We lack jurisdiction to review the Foreclosure Order, Foreclosure Judgment, Order Denying Reconsideration of Foreclosure, and Order Denying Hearing Advancement. We affirm the January 31, 2018 Order Denying Ex Parte Extension Motion for the reasons explained below.
In CAAP-18-312, the Ryans appeal from the:
6. March 8, 2018 order denying their February 2, 2018 motion for reconsideration of Ex Parte Appeal Extension Denial (Order Denying Reconsideration of Ex Parte Appeal Extension Denial).
For the reasons explained below, we affirm.
And in CAAP-18-388, the Ryans appeal from the:
7. April 5, 2018 order denying their hearing motion for extension of time to file notice of appeal (Appeal Extension Denial).
For the reasons explained below, we affirm.
Procedural History
This case has a long, complicated history. A foreclosure complaint was filed on October 30, 2012, by Bank of America, N.A. It alleged, among other things, that the Ryans had defaulted on a promissory note payable to Bank of America and secured by a mortgage on real property located in Kalaheo on the island of Kaua‘i. On September 18, 2014, Green Tree Servicing, LLC substituted as the plaintiff. On July 20, 2016, Ditech Financial LLC substituted as the plaintiff. On December 22, 2016, Wilmington substituted as the plaintiff.

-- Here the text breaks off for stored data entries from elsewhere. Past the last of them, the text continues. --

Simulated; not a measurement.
{"formula": "Cd(OH)Br", "space_group": "P6_3mc", "property": "effective masses", "method": {"name": "r²SCAN+rVV10 without spin–orbit coupling or phonons, as the bare bands' conductivity masses, averaged over each edge's carriers at 300 K", "program": "The DFT code and BoltzTraP2 26.3.1", "known_error": "In our tests against HSE06 with spin–orbit coupling, r²SCAN's mean masses were 8% off for the electrons of 12 semiconductors and 13% off for the holes of nine, which were mostly too light."}, "notes": ["A carrier's mass is the harmonic mean over directions.", "The distance to the next band is the least at one k-point, among the states within 0.1 eV of the edge.", "The remaining notes are on the crystal's structure and ground state.", "The gap of an oxide of Zn, Cd, In or tetravalent Sn in r²SCAN+rVV10 is often half the real one."], "values": {"electron_mass_mₑ": 0.28, "electron_masses_by_direction_mₑ": {"in the ab plane": 0.29, "along c": 0.25}, "electron_density_of_states_mass_mₑ": 0.27, "effective_density_of_conduction_states_at_300_K_per_cm3": 3.6e+18, "conduction_bottom_at": "Γ", "distance_to_the_next_conduction_band_eV": 2.28, "hole_mass_mₑ": 2.6, "hole_masses_by_direction_mₑ": {"in the ab plane": 1.8, "along c": 24}, "hole_density_of_states_mass_mₑ": 6.8, "effective_density_of_valence_states_at_300_K_per_cm3": 4.4e+20, "valence_top_at": "Γ", "distance_to_the_next_valence_band_eV": 0.0}, "structure": {"cell": {"a": 3.753, "c": 10.493}, "sites": [["Cd", "2b", "1/3", "2/3", 0], ["O", "2a", 0, 0, 0.0702], ["H", "2a", 0, 0, 0.1627], ["Br", "2b", "1/3", "2/3", 0.324]], "relaxed_in": "r²SCAN+rVV10", "starting_structure": "a calculated one, made by putting other elements into a structure from the Materials Project or the Crystallography Open Database and relaxing it with the learned potential PET-OMat"}, "ground_state": {"method": "r²SCAN+rVV10", "program": "dft", "energy_above_hull_meV_per_atom": 17, "magnetic_order": "none"}, "notes_on_the_results": {"notes": ["Two bands meet at the valence top, to within 5 meV.", "The remaining notes are on the crystal's structure and ground state.", "The crystal lies 17 meV per atom above another structure of this formula, one from our own calculations in space group P2_1/c."]}, "run_times": {"this_property": ["r²SCAN+rVV10 single point with band energies, 4 runs (8 atoms, 108 k-points): from 9 s (bands at 20 k-points) to 16 s (bands at 126 k-points) on 4 vCPUs (Intel Xeon), summing to 51 s.", "r²SCAN+rVV10 single point with band energies, 2 runs (8 atoms, 108 k-points, bands at 320 k-points): 11 to 15 s each on 16 vCPUs (Intel Xeon).", "BoltzTraP2, band interpolation and Boltzmann transport (8 atoms, 5 bands, 296 irreducible k-points): 28 s on 4 vCPUs (AMD EPYC).", "Together these used 12 vCPU-minutes."]}}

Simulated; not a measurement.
{"formula": "Y2GeO4(CO3)", "space_group": "P-1", "property": "band gap under pressure", "method": {"name": "r²SCAN, from cells of slightly less and more volume with the shape and atoms relaxed, at 0 K", "program": "dft", "known_error": "In our tests of r²SCAN on nine mostly stiff crystals without moments, the gap's dE/d ln V was on average 1.0 eV from the measured one and its dE/dP 7 meV per GPa, though a soft crystal's error per GPa can be many times that."}, "notes": ["The remaining notes are on the crystal's structure and ground state.", "The gap in r²SCAN is typically 20 to 30% too narrow, by our tests."], "values": {"gap_slope_with_pressure_meV_per_GPa": 47.4, "gap_slope_with_log_volume_eV": -6.15, "least_direct_gap_slope_with_log_volume_eV": -6.15, "hydrostatic_bulk_modulus_GPa": 130}, "structure": {"cell": {"a": 6.566, "b": 6.703, "c": 6.729, "alpha": 96.78, "beta": 116, "gamma": 92.9}, "sites": [["Y", "2i", 0.2474, 0.3273, 0.3186], ["Y", "2i", 0.2508, 0.0862, 0.8001], ["Ge", "2i", 0.2368, 0.8376, 0.2547], ["C", "2i", 0.3041, 0.5878, 0.7693], ["O", "2i", 0.039, 0.2477, 0.9514], ["O", "2i", 0.1578, 0.712, 0.7543], ["O", "2i", 0.163, 0.0242, 0.4166], ["O", "2i", 0.234, 0.402, 0.669], ["O", "2i", 0.3744, 0.6569, 0.4118], ["O", "2i", 0.3974, 0.9769, 0.1586], ["O", "2i", 0.4821, 0.354, 0.1228]], "relaxed_in": "r²SCAN", "starting_structure": "a guess, made by putting other elements into another crystal's structure, and relaxing or resizing it with learned potentials"}, "ground_state": {"method": "r²SCAN", "program": "dft", "energy_above_hull_meV_per_atom": 0, "band_gap_eV": 5.02, "magnetic_order": "none"}, "notes_on_the_results": {"notes": ["With 2% less and more volume (steps of 0.02 in ln V), and the shape and atoms relaxed, the pressure changes by +2.71 and −2.49 GPa, which is a bulk modulus of 130 GPa. Each 1% of volume changes a by 0.34%, b by 0.37% and c by 0.32%, and the angles too.", "The r²SCAN gap changes by +123 meV when squeezed and by −123 meV when stretched, so dE/d ln V is −6.15 eV and dE/dP is 47.4 meV per GPa.", "The gap stays direct, so the least direct gap has nearly the same slope."]}, "run_times": {"this_property": ["r²SCAN relaxation in a fixed cell, 9 runs (22 atoms, 180 k-points): from 31 s (4 steps) to 51 s (6 steps) on 16 vCPUs (AMD EPYC), summing to 6.0 min.", "r²SCAN single point with band energies, 3 runs (22 atoms, 48 k-points, bands at 68 k-points): 9 to 14 s each on 16 vCPUs (AMD EPYC), summing to 35 s.", "Together these used 1.8 vCPU-hours."]}}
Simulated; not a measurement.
{"formula": "SrCaTi2O6", "space_group": "Pmc2_1", "property": "Bader charges", "method": {"name": "r²SCAN, with Bader's analysis of the density", "program": "our DFT code", "known_error": "In our tests on over 100 crystals, our DFT code's and VASP's mean charges of an element differed by 0.01 e in the median, and by about 0.3 e at most, in perchlorates, where our DFT code's match a calculation with all the electrons."}, "notes": ["A Bader charge is not an oxidation state: in a salt it's usually smaller, and in an alloy it also counts how the atoms share the space.", "Our own script averages the atoms' charges, and gives any maximum of the density on a bond between two like atoms of a non-metal or metalloid to those atoms.", "The remaining notes are on the crystal's structure and ground state.", "The gap in r²SCAN is typically 20 to 30% too narrow, by our tests."], "structure": {"cell": {"a": 7.712, "b": 5.474, "c": 5.499}, "sites": [["Sr", "2a", 0, 0.2512, 0], ["Ca", "2b", 0.5, 0.2449, 0.0496], ["Ti", "4c", 0.255, 0.2541, 0.5239], ["O", "2a", 0, 0.2049, 0.5101], ["O", "2b", 0.5, 0.3168, 0.4894], ["O", "4c", 0.2286, 0.4738, 0.2286], ["O", "4c", 0.287, 0.0289, 0.783]], "relaxed_in": "r²SCAN", "starting_structure": "a calculated one from the Alexandria database"}, "values": {"mean_charges_e": {"Sr": 1.61, "Ca": 1.62, "Ti": 2.33, "O": -1.32}, "mean_basin_volumes_Å3": {"Sr": 15.2, "Ca": 11.6, "Ti": 6.7, "O": 12.6}}, "ground_state": {"method": "r²SCAN", "program": "our DFT code", "energy_above_hull_meV_per_atom": 13, "magnetic_order": "none"}, "run_times": {"this_property": ["Our DFT code, r²SCAN single point with Bader charges (20 atoms, 200 k-points): 48 s on 4 vCPUs (AMD EPYC)."]}}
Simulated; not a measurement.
{"formula": "K2Mn(OH)6", "space_group": "R-3", "property": "band gap", "method": {"name": "HSE06, without phonons or spin–orbit coupling", "program": "dft", "known_error": "In our tests on 44 magnetic insulators of 3d metals, HSE06 missed the measured gap, mostly an edge of absorption, by 0.7 eV on average, and was usually too wide."}, "notes": ["Whether the gap is direct is judged in the zone of the magnetic cell, which is twice as large as the crystal's primitive cell and folds its bands.", "Excitations within a partly filled d shell can absorb light far below this gap.", "The remaining notes are on the crystal's structure and ground state.", "r²SCAN+U can choose the wrong magnetic order, or give one to a crystal that really has none."], "values": {"band_gap_eV": 4.61, "gap_type": "indirect", "least_direct_gap_eV": 4.67, "sizes_of_the_largest_moments_within_atomic_spheres_μB": {"Mn": 2.69}}, "structure": {"cell": {"a": 6.353, "c": 12.38}, "sites": [["K", "6c", 0, 0, 0.2885], ["Mn", "3a", 0, 0, 0], ["O", "18f", 0.0556, 0.4699, 0.7554], ["H", "18f", 0.0229, 0.5784, 0.7988]], "relaxed_in": "r²SCAN+U (U = 1.7 eV on Mn)", "starting_structure": "a calculated one from the Open Quantum Materials Database"}, "ground_state": {"method": "r²SCAN+U", "program": "dft", "energy_above_hull_meV_per_atom": 0, "band_gap_eV": 3.3, "magnetic_order": "antiferromagnetic"}, "run_times": {"this_property": ["HSE06 single point with band energies (30 atoms, 25 k-points, bands at 4 k-points, spin-polarised): 26 s on 16 vCPUs (AMD EPYC)."]}}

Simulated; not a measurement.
{"formula": "LiFePt6", "space_group": "Fm-3m", "property": "magnetic ground state among collinear orders", "method": {"name": "r²SCAN", "program": "dft", "known_error": "On metals of V to Ni other than oxides and halides in our tests, it told rightly whether a magnet has a net moment or is an antiferromagnet in 82 of 96, made strong magnets' net moments 14% too large on average, and gave moments to 13 of 22 that have no magnetic order. Its competing phases and elements may have used any of our builds. Put on one zero, their energies agreed within 0.13 meV per atom in nine of ten, but about one magnetic run in fifty ended in another state."}, "notes": ["The moments are spins alone, and a site's is that within a sphere whose radius is about 0.4 of its atom's shortest bond.", "The values with spin–orbit coupling rest on a further run, with no atom moved and the spins started along c. All the others leave it out.", "The polarisation is averaged over about 0.1 eV.", "Moments that are too large can reverse the polarisation's sign, as they do in iron.", "In our tests r²SCAN made most magnetic metals' net moments too large, a few by over half. A weak moment can be several times too large, and even a large one may not be real."], "caution": "Some of these results are doubtful; see the notes after them.", "structure": {"cell": {"a": 7.732}, "sites": [["Li", "4a", 0, 0, 0], ["Fe", "4b", 0.5, 0.5, 0.5], ["Pt", "24d", 0, 0.25, 0.25]], "relaxed_in": "r²SCAN", "starting_structure": "a calculated one, made by putting other elements into a structure from the Materials Project or the Crystallography Open Database and relaxing it with the learned potential PET-OMat"}, "values": {"magnetic_order": "ferromagnetic", "kind_of_order_is_decided_in_this_method": true, "net_moment_μB_per_formula_unit": 4.35, "magnetisation_T": 0.44, "site_moments_μB": {"Fe": 3.52, "Pt": 0.18}, "spin_polarisation_at_fermi_level_percent": 8, "with_spin_orbit": {"sizes_of_spin_moments_μB": {"Fe": 3.52, "Pt": 0.19}, "net_spin_moment_μB_per_formula_unit": 4.45}, "without_it_on_the_same_k_points": {"sizes_of_spin_moments_μB": {"Fe": 3.53, "Pt": 0.21}, "net_spin_moment_μB_per_formula_unit": 4.6}, "list_of_orders": [{"order": "parallel spins", "energy_meV_per_magnetic_atom": 0}, {"order": "spins opposed in 2/3 of the Fe–Fe pairs at 5.47 Å", "energy_meV_per_magnetic_atom": 33}, {"order": "spins opposed in half of the Fe–Fe pairs at 5.47 Å", "energy_meV_per_magnetic_atom": 49}, {"order": "spins opposed in 1/4 of the Fe–Fe pairs at 5.47 Å", "energy_meV_per_magnetic_atom": 54}]}, "ground_state": {"method": "r²SCAN", "program": "dft", "energy_above_hull_meV_per_atom": 0}, "notes_on_the_results": {"notes": ["By their coarse meshes of k-points, the list's energies can be several meV off.", "This is the lowest state found from five collinear starts. The list's distances and energies, per Fe, are from rougher runs with fewer k-points, on the structure relaxed from parallel spins. With the two compared states relaxed and with the full k-points, the best other state lies 35 meV per Fe higher. The list leaves out the state without moments, which lies at +1886."]}}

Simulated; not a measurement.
{"formula": "InTi5Se8", "space_group": "C2/m", "property": "band gap", "method": {"name": "HSE06, without phonons or spin–orbit coupling", "program": "dft", "known_error": "In our tests on 44 magnetic insulators of 3d metals, HSE06 missed the measured gap, mostly an edge of absorption, by 0.7 eV on average, and was usually too wide."}, "notes": ["The least direct gap is taken within one spin.", "HSE06's band edges were sought on its k-mesh, at points where the ground state's bands lie at or near their edges, and where its own levels pointed to a narrower gap. So a place that symmetry doesn't fix is usually taken from those bands, and is only rough.", "HSE06 can hold up moments and open a false gap in a compound that is really a metal, as many with one d electron or a mixed valence are.", "HSE06 with spin–orbit coupling isn't set up here for magnets.", "Spin–orbit coupling, which is left out, may change this gap.", "Coordinates of k are in the reciprocal axes of the conventional cell.", "The remaining notes are on the crystal's structure and ground state.", "Without a U, r²SCAN can turn an insulating sulfide or selenide with moments into a metal, as r²SCAN did GaV₄S₈ in our tests, though most such metals had no gap in HSE06 either.", "r²SCAN can give a metal moments that are too large, or that the real one lacks, and can choose the wrong order."], "caution": "Some of these results are doubtful; see the notes after them.", "structure": {"cell": {"a": 18.861, "b": 3.616, "c": 9.157, "beta": 103.98}, "sites": [["In", "2a", 0, 0, 0], ["Ti", "2d", 0, 0.5, 0.5], ["Ti", "4i", 0.1503, 0, 0.4886], ["Ti", "4i", 0.2094, 0, 0.8522], ["Se", "4i", 0.0733, 0, 0.6745], ["Se", "4i", 0.2609, 0, 0.3425], ["Se", "4i", 0.3394, 0, 1.0019], ["Se", "4i", 0.4147, 0, 0.6846]], "relaxed_in": "r²SCAN", "starting_structure": "a calculated one, made by putting other elements into a structure from the Materials Project or the Crystallography Open Database and relaxing it with the learned potential PET-OMat"}, "values": {"band_gap_eV": 0.5, "gap_type": "indirect", "valence_top_at": "near k = (1, 0.2, 0)", "conduction_bottom_at": "Γ", "least_direct_gap_eV": 0.62, "least_direct_gap_at": "near k = (0.98, 0.09, −0.49)", "band_gap_with_spin_orbit_eV": null, "sizes_of_the_largest_moments_within_atomic_spheres_μB": {"Ti": 0.83}}, "ground_state": {"method": "r²SCAN", "program": "dft", "energy_above_hull_meV_per_atom": 11, "band_gap_eV": 0.0, "magnetic_order": "ferromagnetic", "kind_of_order_is_decided_in_this_method": false}, "notes_on_the_results": {"notes": ["Both edges belong to the majority spin.", "HSE06's state is the lower of two that were found with the d or f orbitals filled differently, by 24 meV per atom.", "HSE06's run for the gap ends with other moments than the ground state's: the net moment per formula unit goes from 3.98 to 5.00 μB.", "The remaining notes are on the crystal's structure and ground state.", "The magnetic order is undecided, since the lowest states are too close to rank with confidence."]}, "run_times": {"this_property": ["HSE06 single point with band energies (14 atoms, 60 k-points, bands at 10 k-points, spin-polarised): 3.6 min on 16 vCPUs (AMD EPYC).", "HSE06 single point with band energies, 4 runs (14 atoms, 60 k-points, spin-polarised): from 2.8 min to 3.4 min (both of those: bands at 15 k-points) on 32 vCPUs (AMD EPYC), summing to 12 min.", "PBEsol+U single point, 2 runs (14 atoms, 10 k-points, spin-polarised): 17 to 19 s each on 4 vCPUs (AMD EPYC).", "PBEsol+U search for the lowest filling of the orbitals (14 atoms, 10 k-points, spin-polarised, light settings): 4.9 min on 4 vCPUs (AMD EPYC).", "Together these used 7.7 vCPU-hours."]}}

Between November 7, 2012, and April 1, 2013, Bank of America unsuccessfully attempted to personally serve the foreclosure complaint upon the Ryans in Kalaheo, Kaua‘i, Eastham, Massachusetts, Rainier, Washington, and Yelm, Washington. On February 20, 2015, the circuit court entered an order authorizing service upon the Ryans by certified mail. Terrence was served with the complaint on March 13, 2015, at an address in Yelm, Washington. Lucille was served with the complaint on March 19, 2015, at an address in Rainier, Washington. Accordingly, Terrence's answer to the complaint was due on April 2, 2015,3 and Lucille's answer was due on April 8, 2015.
On March 23, 2015, a self-represented Terrence filed a motion requesting a 120-day extension of time to respond to the complaint.4 Terrence's motion stated:
Defendants currently reside in the State of Washington are [sic] seeking assistance concerning this matter, but due to time, distance and resource limitations, Defendants have not been given the opportunity to adequately locate and retain local State of Hawaii counsel and consult with such counsel, and for this reason requests [sic] an additional 120 days to respond.
The motion did not include a notice of hearing, as required by Rule 7 of the Rules of the Circuit Courts of the State of Hawai‘i (RCCH). The motion did not comply with RCCH Rule 7.2 (“Civil motions practice”), which prescribes procedures for obtaining a hearing date and submitting copies of the motion to the assigned judge. The circuit court did not rule on the motion before Terrence's and Lucille's answers became due. The Ryans never answered the foreclosure complaint.
On April 27, 2017, more than two years after the Ryans' answers were due, Wilmington requested and the circuit court clerk entered the Ryans' defaults.5 The entry of default was served by mail, upon the Ryans at the same addresses where they were served with the foreclosure complaint. As of this point, the circuit court had not entered an order on Terrence's motion for extension of time.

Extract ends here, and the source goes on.